═════ TEXT BLOCK ═════

Author(s): Margaret A. Knuth; Stephen F. Ackley

Linked Author(s): Stephen Ackley, Margaret Knuth

Keywords: No Keywords

Abstract: In situ sea ice data taken from a Dec 1999-Feb 2000 cruise aboard the RVIB Nathaniel B. Palmer is compared with Special Sensor Microwave/Imager (SSM/I) satellite data from the same period. The in situ data comes from analysis of helicopter video covering over 18,000 km (track line) of the Ross Sea and from shipboard observations taken throughout the cruise. The ship measurements showed a complex of thick (3m) multiyear large floes with 1m thick snow and first year floes of thinner ice (<1.5m) with less, but still substantial snow covers (0.2-0.4m). Sea ice concentrations from both the Bootstrap and NASA Team Algorithms are used here for comparison. Previous work has suggested possible errors in estimating concentration, especially in summer, from microwave satellite data. Our objectives include attempted validation, with quantifiable errors, of these two widely used techniques to convert passive microwave data to ice concentrations in summer, using the helicopter video data base as the comparison data. We found that only 50% of the variance in video summer ice concentration is explainable by the passive microwave satellite data. Further, the passive microwave has the troubling nonstationary characteristic of overpredicting concentration at low concentrations and underpredicting ice concentration at higher video concentrations.

═════

## COMPLETE THE FOLLOWING
[1] In one or two sentences, explain what purpose the helicopter video data base serves in the work described in the abstract on Ross Sea ice.
[2] Answer these questions using the abstract on Ross Sea ice.
(a) Aboard which vessel did the cruise take place?
(b) How thick was the snow on the large multiyear floes?
(c) What percentage of the variance in video summer ice concentration can be explained by the passive microwave satellite data?

═════ LISTED ENTRIES ═════

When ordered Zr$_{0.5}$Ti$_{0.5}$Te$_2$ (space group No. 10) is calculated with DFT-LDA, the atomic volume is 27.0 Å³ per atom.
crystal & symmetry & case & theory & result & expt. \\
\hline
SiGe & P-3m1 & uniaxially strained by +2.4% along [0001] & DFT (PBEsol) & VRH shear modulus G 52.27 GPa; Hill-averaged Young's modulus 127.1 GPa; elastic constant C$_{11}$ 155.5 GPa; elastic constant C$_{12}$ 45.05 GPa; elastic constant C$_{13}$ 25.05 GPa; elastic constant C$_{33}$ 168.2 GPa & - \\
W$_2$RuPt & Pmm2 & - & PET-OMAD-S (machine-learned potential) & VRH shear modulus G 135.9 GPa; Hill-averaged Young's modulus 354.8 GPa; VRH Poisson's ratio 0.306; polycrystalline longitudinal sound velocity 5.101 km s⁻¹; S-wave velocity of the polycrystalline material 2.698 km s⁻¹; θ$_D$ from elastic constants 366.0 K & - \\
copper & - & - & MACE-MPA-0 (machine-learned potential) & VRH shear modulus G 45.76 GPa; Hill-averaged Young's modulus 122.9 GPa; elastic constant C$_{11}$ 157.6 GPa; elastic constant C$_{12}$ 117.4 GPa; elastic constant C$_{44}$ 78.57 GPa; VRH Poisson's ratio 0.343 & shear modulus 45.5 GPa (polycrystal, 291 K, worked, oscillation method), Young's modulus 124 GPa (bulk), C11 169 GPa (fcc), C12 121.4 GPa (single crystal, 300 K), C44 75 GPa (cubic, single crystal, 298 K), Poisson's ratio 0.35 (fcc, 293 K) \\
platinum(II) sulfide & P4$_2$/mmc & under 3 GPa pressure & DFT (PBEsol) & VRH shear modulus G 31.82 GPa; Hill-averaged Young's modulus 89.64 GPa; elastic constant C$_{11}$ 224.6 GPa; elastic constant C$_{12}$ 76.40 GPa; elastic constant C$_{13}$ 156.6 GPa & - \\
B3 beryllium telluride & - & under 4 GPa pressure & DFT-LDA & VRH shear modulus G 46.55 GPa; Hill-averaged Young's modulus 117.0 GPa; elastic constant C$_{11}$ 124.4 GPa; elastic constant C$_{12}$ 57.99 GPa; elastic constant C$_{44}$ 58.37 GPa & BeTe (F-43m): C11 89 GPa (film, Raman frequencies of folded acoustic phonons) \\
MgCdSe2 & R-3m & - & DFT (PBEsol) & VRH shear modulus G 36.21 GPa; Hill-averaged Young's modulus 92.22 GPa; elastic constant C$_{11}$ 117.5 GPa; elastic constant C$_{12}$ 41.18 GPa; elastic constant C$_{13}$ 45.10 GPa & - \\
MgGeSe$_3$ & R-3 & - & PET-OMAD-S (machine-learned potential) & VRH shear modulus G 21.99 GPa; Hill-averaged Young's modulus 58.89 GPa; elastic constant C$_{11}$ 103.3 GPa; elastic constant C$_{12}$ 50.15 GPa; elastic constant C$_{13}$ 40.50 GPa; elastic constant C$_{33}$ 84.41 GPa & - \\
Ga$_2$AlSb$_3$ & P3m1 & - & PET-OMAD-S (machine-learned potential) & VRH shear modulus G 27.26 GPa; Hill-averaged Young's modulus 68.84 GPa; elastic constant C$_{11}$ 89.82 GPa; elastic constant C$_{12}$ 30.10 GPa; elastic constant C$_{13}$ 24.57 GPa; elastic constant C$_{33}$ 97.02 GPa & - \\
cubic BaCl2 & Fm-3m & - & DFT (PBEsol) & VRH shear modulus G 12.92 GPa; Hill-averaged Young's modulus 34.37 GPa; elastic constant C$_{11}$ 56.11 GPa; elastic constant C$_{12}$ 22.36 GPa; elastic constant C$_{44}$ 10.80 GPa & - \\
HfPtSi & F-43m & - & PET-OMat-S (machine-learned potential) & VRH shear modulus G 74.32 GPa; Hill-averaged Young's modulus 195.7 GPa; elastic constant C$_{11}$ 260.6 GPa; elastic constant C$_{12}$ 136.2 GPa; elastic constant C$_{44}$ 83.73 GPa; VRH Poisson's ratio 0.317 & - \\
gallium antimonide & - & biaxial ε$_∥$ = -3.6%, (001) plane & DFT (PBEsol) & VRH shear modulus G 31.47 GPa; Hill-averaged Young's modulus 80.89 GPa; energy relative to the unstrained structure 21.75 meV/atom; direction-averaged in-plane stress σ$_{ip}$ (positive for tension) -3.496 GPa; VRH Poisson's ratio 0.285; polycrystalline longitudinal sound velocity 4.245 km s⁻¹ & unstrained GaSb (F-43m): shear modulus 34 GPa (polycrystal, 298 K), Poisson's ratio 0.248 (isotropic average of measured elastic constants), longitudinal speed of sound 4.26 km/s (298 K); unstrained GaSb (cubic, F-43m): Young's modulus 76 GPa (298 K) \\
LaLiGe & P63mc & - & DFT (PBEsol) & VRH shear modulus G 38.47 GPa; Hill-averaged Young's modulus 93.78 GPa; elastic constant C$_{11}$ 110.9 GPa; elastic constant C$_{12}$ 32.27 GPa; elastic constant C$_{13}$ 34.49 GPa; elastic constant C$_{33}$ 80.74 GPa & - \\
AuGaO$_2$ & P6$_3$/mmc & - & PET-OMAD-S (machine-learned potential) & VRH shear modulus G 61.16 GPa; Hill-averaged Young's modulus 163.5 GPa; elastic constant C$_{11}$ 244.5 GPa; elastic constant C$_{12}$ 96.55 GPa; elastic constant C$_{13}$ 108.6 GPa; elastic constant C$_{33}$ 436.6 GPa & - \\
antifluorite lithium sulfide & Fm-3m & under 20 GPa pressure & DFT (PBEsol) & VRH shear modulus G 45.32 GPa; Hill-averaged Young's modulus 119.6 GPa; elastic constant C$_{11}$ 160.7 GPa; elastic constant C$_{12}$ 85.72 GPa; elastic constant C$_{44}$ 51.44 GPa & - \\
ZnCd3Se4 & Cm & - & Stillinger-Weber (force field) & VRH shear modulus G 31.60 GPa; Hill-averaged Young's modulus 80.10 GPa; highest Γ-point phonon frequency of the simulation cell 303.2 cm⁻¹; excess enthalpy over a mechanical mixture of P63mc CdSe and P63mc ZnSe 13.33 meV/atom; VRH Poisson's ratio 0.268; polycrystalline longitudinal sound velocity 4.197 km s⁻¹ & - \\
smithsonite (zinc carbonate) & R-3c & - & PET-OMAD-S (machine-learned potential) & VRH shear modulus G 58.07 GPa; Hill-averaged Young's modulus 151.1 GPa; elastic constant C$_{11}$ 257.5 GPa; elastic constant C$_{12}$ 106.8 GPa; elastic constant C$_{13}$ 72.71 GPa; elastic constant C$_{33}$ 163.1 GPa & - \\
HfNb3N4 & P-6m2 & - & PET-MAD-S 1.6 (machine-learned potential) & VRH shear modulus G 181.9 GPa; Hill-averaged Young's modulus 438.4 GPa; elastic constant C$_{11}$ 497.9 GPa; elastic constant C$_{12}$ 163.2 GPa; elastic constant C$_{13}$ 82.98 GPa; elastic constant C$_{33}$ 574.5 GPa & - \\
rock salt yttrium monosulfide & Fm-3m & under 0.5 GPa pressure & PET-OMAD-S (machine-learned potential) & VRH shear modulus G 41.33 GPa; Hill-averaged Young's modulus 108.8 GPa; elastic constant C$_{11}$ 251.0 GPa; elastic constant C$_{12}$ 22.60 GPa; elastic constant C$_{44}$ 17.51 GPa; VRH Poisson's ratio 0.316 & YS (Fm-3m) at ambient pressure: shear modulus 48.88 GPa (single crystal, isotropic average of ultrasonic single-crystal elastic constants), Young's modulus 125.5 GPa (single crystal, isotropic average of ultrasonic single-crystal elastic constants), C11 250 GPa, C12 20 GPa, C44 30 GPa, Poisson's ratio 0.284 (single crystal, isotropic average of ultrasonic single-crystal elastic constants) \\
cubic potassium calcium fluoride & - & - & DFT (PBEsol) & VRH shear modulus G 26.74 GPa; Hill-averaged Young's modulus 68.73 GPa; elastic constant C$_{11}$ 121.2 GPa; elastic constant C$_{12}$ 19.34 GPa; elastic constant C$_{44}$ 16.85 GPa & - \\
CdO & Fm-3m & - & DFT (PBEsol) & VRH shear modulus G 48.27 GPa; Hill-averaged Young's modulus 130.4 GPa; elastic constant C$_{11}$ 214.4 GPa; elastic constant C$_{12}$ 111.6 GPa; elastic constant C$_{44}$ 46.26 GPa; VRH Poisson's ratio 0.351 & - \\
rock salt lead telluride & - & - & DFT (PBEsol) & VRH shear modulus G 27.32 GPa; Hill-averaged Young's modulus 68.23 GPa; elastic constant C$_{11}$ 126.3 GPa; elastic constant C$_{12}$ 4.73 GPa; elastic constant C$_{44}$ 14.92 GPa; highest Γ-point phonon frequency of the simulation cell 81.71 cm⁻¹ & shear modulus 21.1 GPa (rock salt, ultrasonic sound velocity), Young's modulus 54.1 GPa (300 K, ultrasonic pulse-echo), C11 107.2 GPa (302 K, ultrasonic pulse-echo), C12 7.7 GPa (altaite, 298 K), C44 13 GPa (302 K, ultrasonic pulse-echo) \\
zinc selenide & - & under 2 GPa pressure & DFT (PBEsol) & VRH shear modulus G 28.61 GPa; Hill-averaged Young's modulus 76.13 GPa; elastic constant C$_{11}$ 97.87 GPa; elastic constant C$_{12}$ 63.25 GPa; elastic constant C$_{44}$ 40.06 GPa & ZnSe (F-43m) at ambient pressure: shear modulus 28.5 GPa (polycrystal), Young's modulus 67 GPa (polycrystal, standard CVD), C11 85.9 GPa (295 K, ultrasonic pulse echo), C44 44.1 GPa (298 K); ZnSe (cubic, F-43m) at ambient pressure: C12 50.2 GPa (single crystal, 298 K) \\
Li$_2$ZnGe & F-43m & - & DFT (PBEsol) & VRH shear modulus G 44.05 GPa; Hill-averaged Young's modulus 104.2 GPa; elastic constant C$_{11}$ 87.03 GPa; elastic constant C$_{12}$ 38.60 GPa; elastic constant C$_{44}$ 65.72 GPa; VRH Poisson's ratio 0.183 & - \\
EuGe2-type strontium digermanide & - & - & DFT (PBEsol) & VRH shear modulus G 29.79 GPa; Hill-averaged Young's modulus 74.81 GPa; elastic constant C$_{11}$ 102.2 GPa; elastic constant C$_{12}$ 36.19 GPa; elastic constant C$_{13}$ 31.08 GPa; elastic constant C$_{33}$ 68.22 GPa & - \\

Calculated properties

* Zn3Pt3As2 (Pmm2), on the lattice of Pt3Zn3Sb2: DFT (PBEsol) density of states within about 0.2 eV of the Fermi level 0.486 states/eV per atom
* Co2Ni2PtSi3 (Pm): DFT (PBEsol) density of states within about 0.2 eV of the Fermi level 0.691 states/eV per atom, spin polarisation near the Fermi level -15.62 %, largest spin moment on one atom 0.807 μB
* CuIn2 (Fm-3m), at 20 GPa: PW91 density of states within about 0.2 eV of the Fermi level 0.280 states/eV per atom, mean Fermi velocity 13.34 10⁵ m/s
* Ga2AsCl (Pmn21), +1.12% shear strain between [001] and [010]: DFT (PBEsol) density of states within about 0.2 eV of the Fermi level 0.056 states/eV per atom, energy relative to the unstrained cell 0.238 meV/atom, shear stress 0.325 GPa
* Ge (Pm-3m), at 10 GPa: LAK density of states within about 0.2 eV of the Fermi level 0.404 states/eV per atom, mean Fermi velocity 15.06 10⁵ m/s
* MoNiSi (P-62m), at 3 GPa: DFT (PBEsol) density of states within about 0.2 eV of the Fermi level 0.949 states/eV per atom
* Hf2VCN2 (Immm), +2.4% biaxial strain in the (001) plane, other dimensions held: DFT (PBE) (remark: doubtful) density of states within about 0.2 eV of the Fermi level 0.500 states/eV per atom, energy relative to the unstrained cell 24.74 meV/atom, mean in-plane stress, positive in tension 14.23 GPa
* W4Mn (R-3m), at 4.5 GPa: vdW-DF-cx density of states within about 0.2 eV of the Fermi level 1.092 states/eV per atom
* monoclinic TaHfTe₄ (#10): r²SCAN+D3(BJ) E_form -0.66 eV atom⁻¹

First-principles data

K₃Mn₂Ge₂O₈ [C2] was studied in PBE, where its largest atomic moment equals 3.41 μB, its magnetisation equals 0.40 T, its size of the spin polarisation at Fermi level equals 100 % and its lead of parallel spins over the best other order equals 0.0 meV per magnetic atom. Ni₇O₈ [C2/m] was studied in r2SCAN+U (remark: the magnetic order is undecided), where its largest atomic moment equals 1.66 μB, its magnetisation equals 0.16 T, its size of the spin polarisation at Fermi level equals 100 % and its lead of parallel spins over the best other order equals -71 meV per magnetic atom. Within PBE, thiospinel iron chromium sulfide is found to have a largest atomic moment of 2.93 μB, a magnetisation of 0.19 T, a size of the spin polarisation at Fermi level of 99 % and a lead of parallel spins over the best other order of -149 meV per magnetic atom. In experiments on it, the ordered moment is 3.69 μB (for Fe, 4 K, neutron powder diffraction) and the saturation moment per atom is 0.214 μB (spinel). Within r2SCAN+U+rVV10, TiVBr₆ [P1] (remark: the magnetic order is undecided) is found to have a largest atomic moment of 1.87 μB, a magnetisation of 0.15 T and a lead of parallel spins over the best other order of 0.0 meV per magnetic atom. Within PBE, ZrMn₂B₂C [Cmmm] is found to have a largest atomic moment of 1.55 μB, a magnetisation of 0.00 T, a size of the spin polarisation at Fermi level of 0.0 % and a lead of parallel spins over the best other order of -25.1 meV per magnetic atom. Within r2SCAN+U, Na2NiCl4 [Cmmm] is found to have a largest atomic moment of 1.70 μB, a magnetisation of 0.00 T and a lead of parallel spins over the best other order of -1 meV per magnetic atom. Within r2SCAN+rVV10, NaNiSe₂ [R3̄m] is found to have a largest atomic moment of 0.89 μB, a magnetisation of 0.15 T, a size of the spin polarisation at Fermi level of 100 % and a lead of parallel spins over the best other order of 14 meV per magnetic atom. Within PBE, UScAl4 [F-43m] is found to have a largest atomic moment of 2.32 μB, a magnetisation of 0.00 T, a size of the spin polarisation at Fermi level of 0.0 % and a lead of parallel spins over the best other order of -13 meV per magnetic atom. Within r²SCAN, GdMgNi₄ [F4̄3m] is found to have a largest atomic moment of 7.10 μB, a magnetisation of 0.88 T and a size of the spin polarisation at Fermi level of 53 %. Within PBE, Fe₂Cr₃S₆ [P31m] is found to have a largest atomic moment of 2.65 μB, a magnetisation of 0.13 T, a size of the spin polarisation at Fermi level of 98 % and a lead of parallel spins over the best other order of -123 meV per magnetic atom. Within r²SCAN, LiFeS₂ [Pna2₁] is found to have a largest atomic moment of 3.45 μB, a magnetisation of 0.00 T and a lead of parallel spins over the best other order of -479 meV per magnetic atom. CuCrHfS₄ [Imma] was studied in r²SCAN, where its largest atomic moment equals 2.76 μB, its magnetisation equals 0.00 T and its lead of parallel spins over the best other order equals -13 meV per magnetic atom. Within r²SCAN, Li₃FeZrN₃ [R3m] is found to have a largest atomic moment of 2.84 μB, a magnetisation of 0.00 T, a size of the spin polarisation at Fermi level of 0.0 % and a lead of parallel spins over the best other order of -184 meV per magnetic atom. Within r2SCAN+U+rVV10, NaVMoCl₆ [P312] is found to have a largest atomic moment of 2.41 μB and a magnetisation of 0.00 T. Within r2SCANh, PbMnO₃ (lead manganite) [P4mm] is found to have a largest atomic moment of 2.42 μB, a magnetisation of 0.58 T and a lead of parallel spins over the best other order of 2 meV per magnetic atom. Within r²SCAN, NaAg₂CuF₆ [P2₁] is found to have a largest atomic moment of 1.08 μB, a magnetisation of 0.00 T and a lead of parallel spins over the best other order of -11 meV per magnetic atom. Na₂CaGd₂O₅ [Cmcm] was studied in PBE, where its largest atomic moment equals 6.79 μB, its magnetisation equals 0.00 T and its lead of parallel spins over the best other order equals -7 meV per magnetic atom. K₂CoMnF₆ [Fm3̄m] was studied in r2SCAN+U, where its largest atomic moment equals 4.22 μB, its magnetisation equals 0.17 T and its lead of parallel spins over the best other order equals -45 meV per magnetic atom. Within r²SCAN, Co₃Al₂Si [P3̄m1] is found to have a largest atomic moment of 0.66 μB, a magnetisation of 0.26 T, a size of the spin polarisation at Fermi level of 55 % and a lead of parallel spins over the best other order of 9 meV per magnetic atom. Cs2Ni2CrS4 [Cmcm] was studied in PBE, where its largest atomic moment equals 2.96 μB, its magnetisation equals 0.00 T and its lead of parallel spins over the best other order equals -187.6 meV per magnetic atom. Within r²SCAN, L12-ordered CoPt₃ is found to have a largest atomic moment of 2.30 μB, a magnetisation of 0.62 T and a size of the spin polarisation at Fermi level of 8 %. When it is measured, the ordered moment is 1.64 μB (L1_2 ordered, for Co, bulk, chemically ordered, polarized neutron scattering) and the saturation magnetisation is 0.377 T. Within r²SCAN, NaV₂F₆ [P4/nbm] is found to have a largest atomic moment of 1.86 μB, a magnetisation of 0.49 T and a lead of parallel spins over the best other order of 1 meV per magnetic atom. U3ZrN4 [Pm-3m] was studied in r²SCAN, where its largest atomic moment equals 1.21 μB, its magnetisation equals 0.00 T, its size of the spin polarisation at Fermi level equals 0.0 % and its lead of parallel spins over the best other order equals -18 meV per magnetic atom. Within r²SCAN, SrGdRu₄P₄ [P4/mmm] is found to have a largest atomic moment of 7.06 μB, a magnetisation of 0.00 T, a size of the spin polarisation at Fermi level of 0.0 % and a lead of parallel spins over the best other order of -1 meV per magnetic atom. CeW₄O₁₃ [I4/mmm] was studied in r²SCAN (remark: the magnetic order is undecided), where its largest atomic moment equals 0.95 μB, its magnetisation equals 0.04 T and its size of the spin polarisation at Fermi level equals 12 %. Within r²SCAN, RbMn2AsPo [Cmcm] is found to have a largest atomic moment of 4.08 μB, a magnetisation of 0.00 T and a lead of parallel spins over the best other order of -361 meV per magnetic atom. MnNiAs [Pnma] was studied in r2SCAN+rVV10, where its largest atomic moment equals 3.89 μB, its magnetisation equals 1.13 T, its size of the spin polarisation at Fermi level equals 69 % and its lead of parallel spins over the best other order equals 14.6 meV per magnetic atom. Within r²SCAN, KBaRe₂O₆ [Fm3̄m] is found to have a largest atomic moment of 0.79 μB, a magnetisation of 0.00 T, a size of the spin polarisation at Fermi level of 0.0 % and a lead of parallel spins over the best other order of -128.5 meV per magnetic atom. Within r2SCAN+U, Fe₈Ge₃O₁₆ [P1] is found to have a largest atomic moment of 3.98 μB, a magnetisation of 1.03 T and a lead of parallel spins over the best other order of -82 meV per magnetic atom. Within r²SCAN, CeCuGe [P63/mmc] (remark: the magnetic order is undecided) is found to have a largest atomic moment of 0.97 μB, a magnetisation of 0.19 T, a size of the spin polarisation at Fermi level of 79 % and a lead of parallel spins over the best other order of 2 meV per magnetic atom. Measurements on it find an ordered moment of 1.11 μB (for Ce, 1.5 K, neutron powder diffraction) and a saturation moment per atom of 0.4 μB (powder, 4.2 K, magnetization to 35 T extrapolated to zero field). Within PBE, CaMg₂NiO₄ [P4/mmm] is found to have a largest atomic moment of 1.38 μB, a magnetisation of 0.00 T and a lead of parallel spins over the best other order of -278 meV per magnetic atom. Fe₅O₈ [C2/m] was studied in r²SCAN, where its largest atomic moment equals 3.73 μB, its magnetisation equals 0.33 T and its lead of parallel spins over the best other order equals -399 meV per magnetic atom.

═════

## WRITTEN RESPONSES
[1] The helicopter video data base serves as the comparison data for an attempted validation, with quantifiable errors, of two widely used techniques. These techniques convert passive microwave data to ice concentrations in summer.

[2]
(a) The cruise took place aboard the RVIB Nathaniel B. Palmer.
(b) The snow on the large multiyear floes was 1m thick.
(c) Only 50% of the variance can be explained by the passive microwave satellite data.